Every line containing the word "shell" is to be copied from the data below.
* * *
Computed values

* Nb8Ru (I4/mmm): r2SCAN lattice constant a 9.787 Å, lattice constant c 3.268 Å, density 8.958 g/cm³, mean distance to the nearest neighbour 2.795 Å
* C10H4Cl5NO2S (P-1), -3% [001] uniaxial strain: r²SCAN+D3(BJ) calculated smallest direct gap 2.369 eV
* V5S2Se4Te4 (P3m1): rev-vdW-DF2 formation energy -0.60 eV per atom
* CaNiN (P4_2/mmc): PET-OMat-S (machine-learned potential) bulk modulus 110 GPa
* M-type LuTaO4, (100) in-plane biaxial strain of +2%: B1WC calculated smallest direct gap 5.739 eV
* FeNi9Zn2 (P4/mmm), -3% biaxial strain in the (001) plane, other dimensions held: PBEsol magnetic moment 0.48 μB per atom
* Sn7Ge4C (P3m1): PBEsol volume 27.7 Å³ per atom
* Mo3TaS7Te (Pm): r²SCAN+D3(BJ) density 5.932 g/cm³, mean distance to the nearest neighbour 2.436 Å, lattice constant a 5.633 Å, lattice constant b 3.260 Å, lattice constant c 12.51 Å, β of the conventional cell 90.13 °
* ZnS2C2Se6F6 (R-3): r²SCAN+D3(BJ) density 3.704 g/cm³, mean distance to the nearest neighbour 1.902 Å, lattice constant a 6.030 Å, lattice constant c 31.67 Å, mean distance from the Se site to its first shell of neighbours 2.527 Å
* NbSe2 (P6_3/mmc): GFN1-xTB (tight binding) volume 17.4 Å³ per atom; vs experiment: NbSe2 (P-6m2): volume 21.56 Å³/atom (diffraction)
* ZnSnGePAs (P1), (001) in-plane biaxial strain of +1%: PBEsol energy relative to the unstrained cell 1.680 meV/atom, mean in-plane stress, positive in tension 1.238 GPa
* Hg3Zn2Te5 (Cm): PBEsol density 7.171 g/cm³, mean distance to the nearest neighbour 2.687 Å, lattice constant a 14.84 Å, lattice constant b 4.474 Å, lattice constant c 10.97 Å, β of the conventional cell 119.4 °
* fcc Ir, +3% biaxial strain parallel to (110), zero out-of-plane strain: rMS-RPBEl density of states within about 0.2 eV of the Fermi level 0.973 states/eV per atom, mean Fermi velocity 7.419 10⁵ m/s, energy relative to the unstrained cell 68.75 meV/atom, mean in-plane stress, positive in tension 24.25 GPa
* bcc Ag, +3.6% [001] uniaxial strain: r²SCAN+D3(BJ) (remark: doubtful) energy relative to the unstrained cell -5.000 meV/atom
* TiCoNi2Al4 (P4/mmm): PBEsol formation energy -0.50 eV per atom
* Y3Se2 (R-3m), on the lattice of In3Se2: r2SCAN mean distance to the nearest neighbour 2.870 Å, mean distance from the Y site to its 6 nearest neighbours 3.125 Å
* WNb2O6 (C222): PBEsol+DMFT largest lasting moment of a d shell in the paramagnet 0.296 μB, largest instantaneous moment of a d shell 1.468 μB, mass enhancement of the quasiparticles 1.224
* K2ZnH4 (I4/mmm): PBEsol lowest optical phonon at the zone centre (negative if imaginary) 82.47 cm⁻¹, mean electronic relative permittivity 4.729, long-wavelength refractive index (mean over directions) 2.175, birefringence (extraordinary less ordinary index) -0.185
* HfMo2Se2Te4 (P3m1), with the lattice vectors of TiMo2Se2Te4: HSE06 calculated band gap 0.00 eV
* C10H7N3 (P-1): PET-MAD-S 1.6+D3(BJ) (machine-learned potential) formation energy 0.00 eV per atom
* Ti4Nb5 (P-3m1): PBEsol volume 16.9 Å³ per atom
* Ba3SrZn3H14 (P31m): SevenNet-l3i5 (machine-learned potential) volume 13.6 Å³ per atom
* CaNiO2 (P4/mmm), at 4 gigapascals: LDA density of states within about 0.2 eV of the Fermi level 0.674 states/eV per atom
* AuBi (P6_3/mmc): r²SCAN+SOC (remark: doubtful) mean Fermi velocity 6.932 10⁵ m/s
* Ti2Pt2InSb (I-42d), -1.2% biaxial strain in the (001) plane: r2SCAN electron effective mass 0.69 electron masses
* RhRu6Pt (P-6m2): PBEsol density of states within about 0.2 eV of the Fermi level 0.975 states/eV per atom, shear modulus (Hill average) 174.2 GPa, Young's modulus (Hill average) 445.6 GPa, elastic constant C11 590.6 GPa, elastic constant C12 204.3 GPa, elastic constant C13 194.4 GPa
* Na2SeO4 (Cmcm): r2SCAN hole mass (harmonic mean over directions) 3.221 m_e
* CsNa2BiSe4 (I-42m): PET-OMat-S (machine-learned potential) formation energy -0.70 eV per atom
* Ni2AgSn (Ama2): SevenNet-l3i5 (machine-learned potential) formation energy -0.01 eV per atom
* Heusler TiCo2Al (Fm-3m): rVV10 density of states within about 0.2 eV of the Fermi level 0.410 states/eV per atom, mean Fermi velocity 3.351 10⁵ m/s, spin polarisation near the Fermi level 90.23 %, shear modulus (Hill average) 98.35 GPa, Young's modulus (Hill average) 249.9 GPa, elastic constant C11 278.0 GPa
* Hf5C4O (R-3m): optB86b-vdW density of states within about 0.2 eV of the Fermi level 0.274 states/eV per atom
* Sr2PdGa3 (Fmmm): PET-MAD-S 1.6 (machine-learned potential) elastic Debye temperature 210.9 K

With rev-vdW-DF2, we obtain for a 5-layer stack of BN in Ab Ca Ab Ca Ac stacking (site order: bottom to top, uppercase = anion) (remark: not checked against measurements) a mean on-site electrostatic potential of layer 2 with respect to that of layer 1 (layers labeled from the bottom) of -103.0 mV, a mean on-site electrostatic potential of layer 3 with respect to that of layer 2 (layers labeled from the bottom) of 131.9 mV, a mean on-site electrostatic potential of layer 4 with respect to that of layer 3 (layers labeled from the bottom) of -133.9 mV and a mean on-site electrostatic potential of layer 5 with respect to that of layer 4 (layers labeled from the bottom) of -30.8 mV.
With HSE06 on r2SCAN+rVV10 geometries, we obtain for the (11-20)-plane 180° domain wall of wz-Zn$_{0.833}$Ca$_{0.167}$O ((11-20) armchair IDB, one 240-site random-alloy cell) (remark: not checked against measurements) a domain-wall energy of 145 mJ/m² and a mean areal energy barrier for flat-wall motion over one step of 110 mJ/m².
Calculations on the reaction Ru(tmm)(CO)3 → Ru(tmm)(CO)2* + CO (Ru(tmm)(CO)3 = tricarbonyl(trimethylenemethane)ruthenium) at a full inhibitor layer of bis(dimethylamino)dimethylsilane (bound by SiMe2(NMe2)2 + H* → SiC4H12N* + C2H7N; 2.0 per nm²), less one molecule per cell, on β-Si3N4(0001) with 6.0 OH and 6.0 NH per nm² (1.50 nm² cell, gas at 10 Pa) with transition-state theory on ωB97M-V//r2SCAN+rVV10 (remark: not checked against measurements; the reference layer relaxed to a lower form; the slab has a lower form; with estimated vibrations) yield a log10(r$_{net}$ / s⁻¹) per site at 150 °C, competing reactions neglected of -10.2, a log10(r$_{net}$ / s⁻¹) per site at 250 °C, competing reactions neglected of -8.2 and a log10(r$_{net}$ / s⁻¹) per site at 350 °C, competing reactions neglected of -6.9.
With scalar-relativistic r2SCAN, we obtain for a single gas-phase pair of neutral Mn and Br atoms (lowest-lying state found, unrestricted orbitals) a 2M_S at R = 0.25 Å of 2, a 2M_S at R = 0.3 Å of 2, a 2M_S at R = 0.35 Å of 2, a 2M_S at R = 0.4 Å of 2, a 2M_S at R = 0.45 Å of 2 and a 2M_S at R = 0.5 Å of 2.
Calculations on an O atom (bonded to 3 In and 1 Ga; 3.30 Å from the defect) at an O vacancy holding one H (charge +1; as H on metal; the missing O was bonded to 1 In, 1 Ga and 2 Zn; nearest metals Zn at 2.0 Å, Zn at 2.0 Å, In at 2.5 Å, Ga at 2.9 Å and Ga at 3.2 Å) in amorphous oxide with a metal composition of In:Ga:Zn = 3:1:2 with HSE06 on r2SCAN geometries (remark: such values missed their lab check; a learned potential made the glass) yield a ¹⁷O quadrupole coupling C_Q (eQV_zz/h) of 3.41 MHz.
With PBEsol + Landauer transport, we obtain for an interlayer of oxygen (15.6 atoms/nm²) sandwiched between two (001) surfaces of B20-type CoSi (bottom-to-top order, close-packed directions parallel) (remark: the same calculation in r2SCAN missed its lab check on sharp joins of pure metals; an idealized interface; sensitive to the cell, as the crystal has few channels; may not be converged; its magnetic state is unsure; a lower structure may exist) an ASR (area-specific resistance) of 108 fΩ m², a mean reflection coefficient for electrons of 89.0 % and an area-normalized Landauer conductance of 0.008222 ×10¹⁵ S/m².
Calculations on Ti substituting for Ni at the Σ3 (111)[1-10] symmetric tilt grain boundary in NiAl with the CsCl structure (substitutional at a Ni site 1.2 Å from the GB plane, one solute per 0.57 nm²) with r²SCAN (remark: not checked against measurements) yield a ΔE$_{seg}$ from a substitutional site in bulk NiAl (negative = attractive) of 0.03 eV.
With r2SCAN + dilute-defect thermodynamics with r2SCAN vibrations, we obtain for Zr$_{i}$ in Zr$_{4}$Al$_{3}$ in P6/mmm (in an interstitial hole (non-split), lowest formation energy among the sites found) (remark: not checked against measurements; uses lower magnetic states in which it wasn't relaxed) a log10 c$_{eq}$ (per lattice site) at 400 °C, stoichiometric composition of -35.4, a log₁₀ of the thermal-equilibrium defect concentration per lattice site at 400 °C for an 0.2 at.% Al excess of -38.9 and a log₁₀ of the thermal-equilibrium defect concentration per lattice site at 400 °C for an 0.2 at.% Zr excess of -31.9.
* * *
Reply to the exercise:
* ZnS2C2Se6F6 (R-3): r²SCAN+D3(BJ) density 3.704 g/cm³, mean distance to the nearest neighbour 1.902 Å, lattice constant a 6.030 Å, lattice constant c 31.67 Å, mean distance from the Se site to its first shell of neighbours 2.527 Å
* WNb2O6 (C222): PBEsol+DMFT largest lasting moment of a d shell in the paramagnet 0.296 μB, largest instantaneous moment of a d shell 1.468 μB, mass enhancement of the quasiparticles 1.224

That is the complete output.